PSLV Is a Proven Vehicle and It Will Come Back Stronger

Nellore: ISRO’s Polar Satellite Launch Vehicle (PSLV) is globally regarded as a reliable and battle-hardened workhorse. But the failure of PSLV-C61 — following a sudden chamber pressure drop in its third-stage solid rocket motor — had a sobering effect on Space scientists.

Space flights remain inherently complex, a senior scientist said on Monday.

Though the mission was lost, the event offers crucial insights into the intricacies of solid propulsion and underscores ISRO’s resilient scientific ethos. Solid rocket motors, like those in the PSLV, are valued for their simplicity and thrust efficiency.

However, they demand absolute internal integrity. Once ignited, these motors cannot be throttled or shut off. A sudden depressurisation mid-burn, as seen in PSLV-C61’s third stage, typically indicates an anomaly in the motor assembly.

An ISRO scientist said, “The third-stage chamber pressure dropped steeply after a nominal start — a signature pointing to structural or thermal protection failure. We are closely examining nozzle material behaviour, grain bonding quality, insulation performance, and casing strength.”

This is a setback, but also a vital opportunity to enhance our system margins.”

Globally, similar failures have occurred even in mature programmes. The European Vega-C’s Zefiro 40 motor failed in 2022 due to casing erosion.

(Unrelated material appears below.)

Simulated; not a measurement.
{"material": "Pt₇Cu on AlGaN₂(000-1)", "family": "contacts to nitride semiconductors", "design": {"semiconductor": "AlGaN2", "face": "(000-1)", "contact": "Pt7Cu"}, "name": "Pt₇Cu on AlGaN₂(000-1)", "semiconductor": "AlGaN2", "semiconductor_face": "(000-1)", "contact": "Pt7Cu", "contact_structure": "relaxed from COD 9017665", "contact_space_group": "Fm-3m", "spin": "none, so any magnetic order is left out", "terminating_element": null, "segregated_element": null, "method": "Periodic cells of alternating semiconductor and contact, each with two interfaces and its own orientation of the contact, which takes the strain. The learned potential PET-MAD chose each cell's endings and arrangement. Our DFT code then relaxed all but the semiconductor's middle in r²SCAN (PAW, 480 eV). A barrier joins r²SCAN's Fermi level to the bulk's HSE06 band edges through the electrostatic potential in that middle, with spin–orbit coupling in the valence edge. It is the named face's, and the interface energy is the mean of that face's and the opposite one's. The interface energy is against the bulk semiconductor and the strained contact, whose strain energy is the learned potential's, at the chemical potentials given, which are in the middle of any range that is left free, and against the pure element for any added atoms. That with no reservoir has each cell at the potentials that favour it least, of those that the two crystals allow with the difference between the two mixed elements held as given. A relaxation has settled once its forces are under 0.12 eV/Å and the next step promises under 0.03 eV, or once they are under 0.35 eV/Å and two steps have gained under 0.03 eV.", "check_against_measurements": {"summary": "This method failed its comparison with measurements on such contacts. Against published electron barriers of 13 contacts on GaN and AlN, it was 1.16 eV off (root mean square), though studies of n-type and p-type layers differ by more than that among themselves. Within one study, the difference between two contacts was 1.00 eV off, which is worse than the 0.42 eV of predicting none. AlGaN₂, BN, most compounds and interface energies are unchecked. That comparison came before the search was made to favour stoichiometric faces, and a rerun of most of its cases was still worse than predicting none. The calculated gaps of GaN and AlN are 3.15 and 5.61 eV, against a measured 3.43 (Liu et al., MRS Proceedings) and 6.02 (Physical Review B 82, 075208, 2010). So these values are this method's, and aren't known to be a real contact's.", "properties": {}}, "notes": ["with one cell, the barrier is that of the arrangement found, and another search could give a different one", "across this face the ordered alloy is a stack of pure planes, and each face is tried with only three of its four endings, so which parent compound's layer the contact meets, and a surplus of up to a plane, needn't be a preference", "on this polar face the barrier is rough, as the potential's slope in the semiconductor's middle is followed in a straight line to the face", "every interface is clean and at 0 K; the search lets the outer 3 to 4 Å of each crystal mix, which for a reactive metal can take up most or all of the contact, as that may be only 11 Å thick", "the search is short and can miss the lowest arrangement, and the barriers have no image lowering or band bending", "the k-mesh is shifted to leave out the zone's centre, so states at a band's very edge aren't sampled; a negative barrier means that the Fermi level lies in the band, and its size is rough", "VASP supplied the band edges' small steps from the k-mesh to the true extrema, and the spin–orbit shift", "the two mixed elements' chemical potentials differ as the energies of formation of AlN and GaN do, or as nearly as the contact allows", "in choosing the cells, any more or less N than a stoichiometric face has was priced at whichever end of the semiconductor's range of chemical potentials favours it least", "AlGaN₂ is an ordered crystal, which stands for the alloy with equal parts", "the search could add or remove outer atoms, so the element that meets the contact needn't be the one that usually ends this face"], "electron_barrier_eV": 1.84, "hole_barrier_eV": 2.34, "hse06_band_gap_eV": 4.18, "interface_energy_J_per_m2": 0.64, "interface_energy_with_no_reservoir_J_per_m2": 1.31, "values_are": "means over the cells", "cells_without_a_result": 0, "barrier_standard_error_eV": 0.27, "barrier_standard_error_is": "from the 0.27 eV by which such a contact's cells usually scatter", "chemical_potentials_against_the_elements_eV": {"Al": -2.6, "Ga": -0.65, "N": -0.65, "Pt": -0.05, "Cu": -0.36}, "cells": [{"contact_face": "(111)", "contact_strains_percent": [-1.3, -1.3], "area_angstrom2": 25.7, "formula": "Al15Cu3Ga15N27Pt25", "electron_barrier_eV": 1.84, "hole_barrier_eV": 2.34, "interface_energy_J_per_m2": 0.64, "rough_electron_barrier_at_the_opposite_face_eV": 2.18, "k_mesh": [6, 6, 1], "largest_force_eV_per_angstrom": 0.088, "relaxation_settled": true, "thickest_mixed_layer_angstrom": 0.3, "contact_atoms": 28, "contact_atoms_over_3.6_angstrom_from_the_semiconductors": 18, "structure_from_the_learned_potential": {"lattice_angstrom": [[4.718, 2.724, 0.0], [-4.718, 2.724, 0.0], [0.389, -0.249, 41.385]], "species": ["Pt", "Pt", "Pt", "Cu", "Ga", "Pt", "Pt", "Pt", "Al", "Al", "Al", "N", "N", "N", "Ga", "Ga", "Ga", "N", "N", "N", "Al", "Al", "Al", "N", "N", "N", "Ga", "Ga", "Ga", "N", "N", "N", "Al", "Al", "Al", "N", "N", "N", "Ga", "Ga", "Ga", "N", "N", "N", "Al", "Al", "Al", "N", "N", "N", "Ga", "Ga", "Ga", "N", "N", "N", "Al", "Al", "Al", "N", "N", "N", "Pt", "Ga", "Ga", "Pt", "Pt", "Pt", "Pt", "Pt", "Cu", "Pt", "Pt", "Pt", "Pt", "Pt", "Pt", "Cu", "Pt", "Pt", "Pt", "Pt", "Pt", "Pt", "Pt"], "cartesian_positions_angstrom": [[3.21, 3.557, -15.311], [0.836, 2.206, -15.302], [-3.85, 2.208, -15.29], [-1.483, 3.588, -15.299], [-3.154, 3.62, -13.161], [-0.985, 2.379, -12.917], [1.583, 3.418, -12.899], [-0.619, 5.083, -12.878], [-1.537, 2.705, -10.511], [1.577, 2.765, -10.501], [-0.035, 5.423, -10.491], [1.572, 0.906, -9.995], [-1.57, 0.91, -9.866], [0.001, 3.627, -9.864], [1.574, 0.907, -7.969], [-1.572, 0.909, -7.914], [0.001, 3.63, -7.913], [0.011, 0.005, -7.279], [-1.584, 2.73, -7.278], [1.574, 2.711, -7.279], [-1.576, 2.726, -5.379], [0.006, 0.002, -5.38], [1.574, 2.718, -5.379], [-3.145, 3.631, -4.804], [-1.572, 0.907, -4.813], [0.0, 3.631, -4.813], [-3.145, 3.632, -2.846], [-1.573, 0.908, -2.846], [0.0, 3.632, -2.846], [-1.573, 2.724, -2.178], [0.0, 0.0, -2.178], [1.573, 2.724, -2.178], [-1.573, 2.724, -0.286], [0.0, 0.0, -0.286], [1.573, 2.724, -0.286], [-3.145, 3.632, 0.286], [-1.573, 0.908, 0.286], [0.0, 3.632, 0.286], [-3.145, 3.632, 2.252], [-1.573, 0.908, 2.252], [0.0, 3.632, 2.252], [-1.573, 2.724, 2.919], [0.0, 0.0, 2.919], [1.573, 2.724, 2.919], [-1.573, 2.725, 4.807], [0.003, 0.001, 4.81], [1.574, 2.722, 4.809], [-3.144, 3.631, 5.399], [-1.573, 0.909, 5.385], [-0.001, 3.63, 5.385], [-1.573, 0.911, 7.336], [-0.002, 3.63, 7.337], [-3.143, 3.632, 7.363], [-0.012, 5.441, 8.012], [1.573, 2.738, 8.017], [-1.563, 2.718, 8.034], [-4.708, 2.727, 9.893], [1.578, 2.717, 9.901], [-1.571, 2.721, 9.924], [-3.139, 3.626, 10.365], [0.002, 3.642, 10.511], [3.144, 3.621, 10.516], [1.187, 1.196, 12.381], [3.384, 3.444, 12.433], [0.221, 3.514, 12.432], [1.894, 3.346, 14.406], [-0.479, 4.7, 14.442], [-0.451, 1.969, 14.51], [-2.812, 3.305, 14.786], [0.435, 3.362, 16.852], [0.379, 0.627, 16.883], [-1.921, 1.984, 16.902], [2.795, 2.002, 16.898], [-1.149, 3.339, 19.199], [1.207, 4.7, 19.185], [1.205, 1.977, 19.187], [3.567, 3.336, 19.176], [1.995, 3.331, 21.47], [-0.372, 1.967, 21.469], [-0.368, 4.694, 21.472], [-2.73, 3.333, 21.488], [0.436, 0.607, 23.774], [2.799, 1.965, 23.768], [-1.924, 1.964, 23.775], [0.441, 3.328, 23.744]]}, "structure_relaxed_in_r2scan": {"lattice_angstrom": [[4.718, 2.724, 0.0], [-4.718, 2.724, 0.0], [0.363, -0.231, 41.371]], "species": ["Pt", "Pt", "Pt", "Cu", "Ga", "Pt", "Pt", "Pt", "Al", "Al", "Al", "N", "N", "N", "Ga", "Ga", "Ga", "N", "N", "N", "Al", "Al", "Al", "N", "N", "N", "Ga", "Ga", "Ga", "N", "N", "N", "Al", "Al", "Al", "N", "N", "N", "Ga", "Ga", "Ga", "N", "N", "N", "Al", "Al", "Al", "N", "N", "N", "Ga", "Ga", "Ga", "N", "N", "N", "Al", "Al", "Al", "N", "N", "N", "Pt", "Ga", "Ga", "Pt", "Pt", "Pt", "Pt", "Pt", "Cu", "Pt", "Pt", "Pt", "Pt", "Pt", "Pt", "Cu", "Pt", "Pt", "Pt", "Pt", "Pt", "Pt", "Pt"], "cartesian_positions_angstrom": [[3.181, 3.555, -15.284], [0.802, 2.197, -15.3], [-3.876, 2.2, -15.278], [-1.522, 3.586, -15.358], [-3.161, 3.613, -13.173], [-1.001, 2.391, -12.942], [1.575, 3.408, -12.926], [-0.624, 5.093, -12.887], [-1.532, 2.707, -10.515], [1.58, 2.769, -10.507], [-0.034, 5.422, -10.49], [1.576, 0.909, -9.995], [-1.568, 0.913, -9.864], [0.005, 3.628, -9.86], [1.576, 0.909, -7.978], [-1.57, 0.911, -7.918], [0.003, 3.63, -7.916], [0.014, 0.007, -7.277], [-1.582, 2.732, -7.274], [1.577, 2.711, -7.276], [-1.576, 2.727, -5.381], [0.007, 0.003, -5.382], [1.575, 2.719, -5.381], [-3.144, 3.632, -4.801], [-1.571, 0.908, -4.811], [0.002, 3.632, -4.811], [-3.145, 3.632, -2.846], [-1.573, 0.908, -2.846], [0.0, 3.632, -2.846], [-1.573, 2.724, -2.178], [0.0, 0.0, -2.178], [1.573, 2.724, -2.178], [-1.573, 2.724, -0.286], [0.0, 0.0, -0.286], [1.573, 2.724, -0.286], [-3.145, 3.632, 0.286], [-1.573, 0.908, 0.286], [0.0, 3.632, 0.286], [-3.145, 3.632, 2.252], [-1.573, 0.908, 2.252], [0.0, 3.632, 2.252], [-1.573, 2.724, 2.919], [0.0, 0.0, 2.919], [1.573, 2.724, 2.919], [-1.569, 2.724, 4.808], [0.007, -0.001, 4.811], [1.578, 2.72, 4.81], [-3.138, 3.63, 5.399], [-1.567, 0.908, 5.382], [0.005, 3.629, 5.383], [-1.561, 0.908, 7.334], [0.01, 3.626, 7.336], [-3.131, 3.628, 7.367], [-0.0, 5.436, 8.003], [1.587, 2.737, 8.008], [-1.548, 2.712, 8.027], [-4.691, 2.722, 9.89], [1.596, 2.71, 9.9], [-1.554, 2.716, 9.925], [-3.124, 3.623, 10.343], [0.02, 3.638, 10.504], [3.165, 3.617, 10.517], [1.222, 1.187, 12.381], [3.433, 3.42, 12.438], [0.27, 3.506, 12.425], [1.883, 3.351, 14.399], [-0.5, 4.696, 14.433], [-0.484, 1.986, 14.496], [-2.851, 3.315, 14.802], [0.433, 3.364, 16.849], [0.39, 0.637, 16.928], [-1.919, 1.977, 16.909], [2.798, 2.01, 16.902], [-1.159, 3.345, 19.181], [1.194, 4.703, 19.189], [1.192, 1.986, 19.188], [3.552, 3.341, 19.191], [1.958, 3.337, 21.473], [-0.408, 1.973, 21.475], [-0.4, 4.702, 21.482], [-2.761, 3.339, 21.472], [0.388, 0.615, 23.782], [2.747, 1.971, 23.763], [-1.975, 1.972, 23.769], [0.397, 3.339, 23.749]]}}], "notes_on_the_results": {"notes": ["the search could add or remove atoms at the chemical potentials given, as if from a reservoir, and the interface energy includes what that gained; had the two crystals been their only source, with pure elements left over or the alloy's proportions shifted, the same cells would give 1.31 J/m², or less if those elements reacted in turn"]}, "run_times": ["structure search with the learned potential PET-MAD (85 atoms): 414 s on 16 vCPUs (AMD EPYC).", "r²SCAN relaxation in our DFT code (85 atoms): 180 s on 16 vCPUs (AMD EPYC).", "r²SCAN single point in our DFT code (85 atoms): 460 s on 16 vCPUs (AMD EPYC)."]}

NASA’s Titan 34D-9 and Titan IV-K11 rockets suffered solid motor anomalies in the 1980s and 1990s, linked to grain flaws and insulation breaches.

Such cases often stem from minute imperfections that rapidly escalate under high-pressure combustion. Among the most common causes of pressure loss are grain cracks or voids, insulation burn-through, propellant-casing de-lamination, nozzle failure and flame instabilities that locally quench combustion.

Even a minor flaw can drastically alter internal flow dynamics, causing pressure collapse or structural failure within milliseconds.

Despite the failure, PSLV’s legacy remains intact. With over five decades of experience, ISRO has repeatedly demonstrated an institutional culture of learning from adversity. The Chandrayaan-2 lander’s 2019 anomaly, for instance, informed design changes that enabled Chandrayaan-3’s precision landing.

PSLV-C61’s failure is expected to lead to tighter controls in grain casting, bonding inspections, material testing and perhaps the integration of additional sensors for early anomaly detection.

The ISRO expert added, “Failures like these, when rigorously analysed, teach us that it happened with more than a dozen normal flights. Solid propulsion is a mature domain, but not without risks. Every data point helps us evolve. PSLV is a proven vehicle — and it will come back stronger.”

As ISRO moves forward with ambitious projects such as Gaganyaan and reusable launch systems, its ability to mine insights from failure remains a defining strength. Chamber pressure may have dropped in PSLV-C61’s third stage — but ISRO’s spirit, built on discipline and resolve, remains firmly on course, the scientist asserted.